Each donor is uniquely identified by his/her name and zip code. Additionally, I identify the repeat donor by the year of his/her first donation. In a similar way, a recipient is identified by its id, zip code, and donation year. Both lists use a Python dictionary, which provides a fast access to its elements by a key.
To compute donation amount in a given percentile, for each recipient in the list, I store a sorted list of contributions. I use bisect library to find the n-th element in the sorted list. Although Python uses an array to implement the list, in practice, it should not negatively impact the insertion procedure. I can assume that the insertion would happen in different list locations (in fact, given a normal donation distribution the majority of insertions would happen in the middle of the list). Thus, on average only half of the list elements would be moved. It looks like an expensive operation to do for each new donation. However, in practice, it does not downgrade performance in comparison to linked-list implementation.
In contribution_statistics.py script I defined a variable named mapping. Its purpose is to map a data column name to its position in a file. Those names are used in contribution_statistics.py for reference. It may be handy to have this type of mapping defined in one place, so, in case of any changes in data file structure, the positions of the data fields could be easily changed in one place. Additionally, the provided column names can be used for fast reference in case they had to be changed in the script.
In addition, scripts donor_list and recipient_list are provided with the corresponding column names. Thus, they are independent of the column names used in the input files. Although this independence could be implemented by passing to the class methods only the necessary parameter values (in our case ids, dates, and amounts), I decided that in future this list of parameters could grow and it would be better to pass a dictionary to the class methods.

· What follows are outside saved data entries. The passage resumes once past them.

Values estimated by a neural network (not calculations):

Li$_2$SnTe$_3$ (Cc) by ML-r2SCAN+rVV10 → G-modulus 9 GPa
KWS$_2$ (P6$_3$/mmc) by ML-r²SCAN → G-modulus 46 GPa
Tl3NpS3 (P21/m) by ML-r2SCAN+rVV10 → G-modulus 12 GPa
FeNiSn7Pt13 (P-3m1) by ML-r²SCAN → G-modulus 46 GPa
Approximate values from a learned model for real and hypothetical materials (not calculations):

magnesium telluride–Hg0.375Cd0.625Se0.5625Te0.4375 heterointerface, coherently strained to (001)-oriented ZnTe | ML-HSE06 + spin-orbit coupling (remark: this method failed a lab check) | barrier height for electrons going from MgTe to Hg0.375Cd0.625Se0.5625Te0.4375: -1.58 eV
melt-quenched amorphous tellurium lanthanum oxynitride (La/(Te+La) = 0.25, N/(N+O) = 0.32) | an ML model of a learned potential | mass density: 5.06 g/cm^3
zinc sulfide (110) with a NbPt2 overlayer | ML-r²SCAN with HSE06 band edges (remark: this method failed a lab check) | Ec − EF at the interface: 1.49 eV
monoclinic Al6As4CdSiTe2 (C2/m), cadmium antisite on the aluminum site, growth conditions most conducive to defect formation | ML-r²SCAN with HSE06 band edges (remark: further charges may be stable) | formation energy with the Fermi level at midgap: 0.60 eV
Mg4TeSe2O (P-4m2), at 300 K | ML-r²SCAN+rVV10 | isotopically pure κph: 8.2 W/(m·K)
melt-quenched amorphous germanium hafnium oxynitride (Hf/(Ge+Hf) = 0.22, N/(N+O) = 0.35) | ML-r²SCAN+rVV10 (remark: a learned potential made the glass) | mass density: 5.68 g/cm^3
orthorhombic Be8Cd3S12Zn (Pcca) | ML-r²SCAN+rVV10 | predicted band gap Eg: 3.26 eV
potassium bromide (100) covered by titanium monosilicide (110) | ML-r²SCAN+rVV10 with HSE06 band edges (remark: this method failed a lab check) | Ec − EF at the interface: 1.67 eV
tetragonal BaCu2O2 (I41/amd), substitutional potassium impurity at the barium site | ML-r²SCAN with HSE06 band edges (remark: further charges may be stable) | charge-state transition level (0/1-) referenced to the VBM: 0.20 eV
a-ZrO2/Ba3Ta interface | ML-r²SCAN (remark: a learned potential made the glass) | unrelaxed work of separation: 2.97 J/m^2
amorphous Mg50Si28Ta22 oxide | an ML model of a learned potential | mass density: 4.29 g/cm^3
cubic gallium nitride (111)A on cadmium cyanamide (01-12) | ML-r²SCAN+rVV10 with HSE06 band edges | barrier height for holes going from GaN to CdCN2: -0.47 eV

A fitted model's guesses for possibly hypothetical materials (not calculations)

Ca2NiSn6 (Amm2), (104) surface by ML-r²SCAN → work function φ 3.85 eV
LaSn3 on CdS(000-1) by ML-r²SCAN → specific interfacial energy -0.81 J m⁻²
Sc$_{7}$In$_{3}$ (P2$_{1}$/m) by ML-r²SCAN → predicted VBM–CBM gap 0.00 eV
Cs$_{2}$Se$_{2}$O$_{7}$ (C2/c), neutral O vacancy, O-rich by ML-r²SCAN → defect formation enthalpy ΔH$_{f}$ 0.78 eV
a-Si$_{0.72}$Al$_{0.15}$Ti$_{0.13}$O$_{1.93}$ by ML-r²SCAN (remark: a learned potential made the glass) → ΔE$_{f}$ -2.96 eV atom⁻¹
KSrPa$_{2}$O$_{6}$ (Cmmm) by ML-r²SCAN+rVV10 → predicted VBM–CBM gap 0.00 eV
rhombohedral CuAlO$_{2}$ (01$\bar{1}$2) on a BaSnO$_{3}$ (110) substrate, coincidence cell 3 by ML-r²SCAN+rVV10 with HSE06 band edges → VBM of CuAlO$_{2}$ relative to BaSnO$_{3}$ 2.09 eV
a-Si$_{0.71}$K$_{0.17}$P$_{0.12}$O$_{1.81}$ by ML-r²SCAN with HSE06's shift (remark: a learned potential made the glass; this method failed a lab check) → predicted Tauc bandgap E$_{g}$ 7.02 eV
SrMn2Ag (P4mm) by ML-r²SCAN → heat of formation 0.02 eV atom⁻¹
a-In$_{0.6}$Sn$_{0.28}$Si$_{0.12}$O$_{1.7}$ by ML-r²SCAN (remark: a learned potential made the glass) → ε(0) 14.3
Li2BaSiO4 (P3121) by an ML model of a calculation of effective masses (r²SCAN on HSE06's structure, without spin-orbit coupling) → mean hole effective mass m$_{h}$* 5.4 m_e
PdSb$_{2}$ contact to SiGe (110) by ML-r²SCAN → specific interfacial energy 0.78 J m⁻²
{"compound": "Ir6Nb7", "space_group": "R-3m", "system": "paired Ir-on-Nb and Nb-on-Ir antisites, charge: 0", "method": "ML-r²SCAN", "energy to exchange two nearby atoms [eV]": 1.0}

As a further improvement, I would consider using Red-Black Trees to implement the list of recipients. The optimal data structure should support fast insertion into the list because it is the most common operation. Next, there is no need to delete elements from the list. Finally, the search operation should be fast but it can be slower than insertion because the donation amount in a given percentile changes only when the nearest-rank value changed, or when an element was inserted in a position preceding the current value in a percentile. Thus, the donation amount in a given percentile will not be changed every time as we add a new donation, thus, it can be stored for each recipient in the list. Class recipient_list.py implements methods to store and return the current value in a given percentile without searching in the list. Although it is not needed in our current implementation when we use the Python list, it may be handy in future if another data structure would be implemented.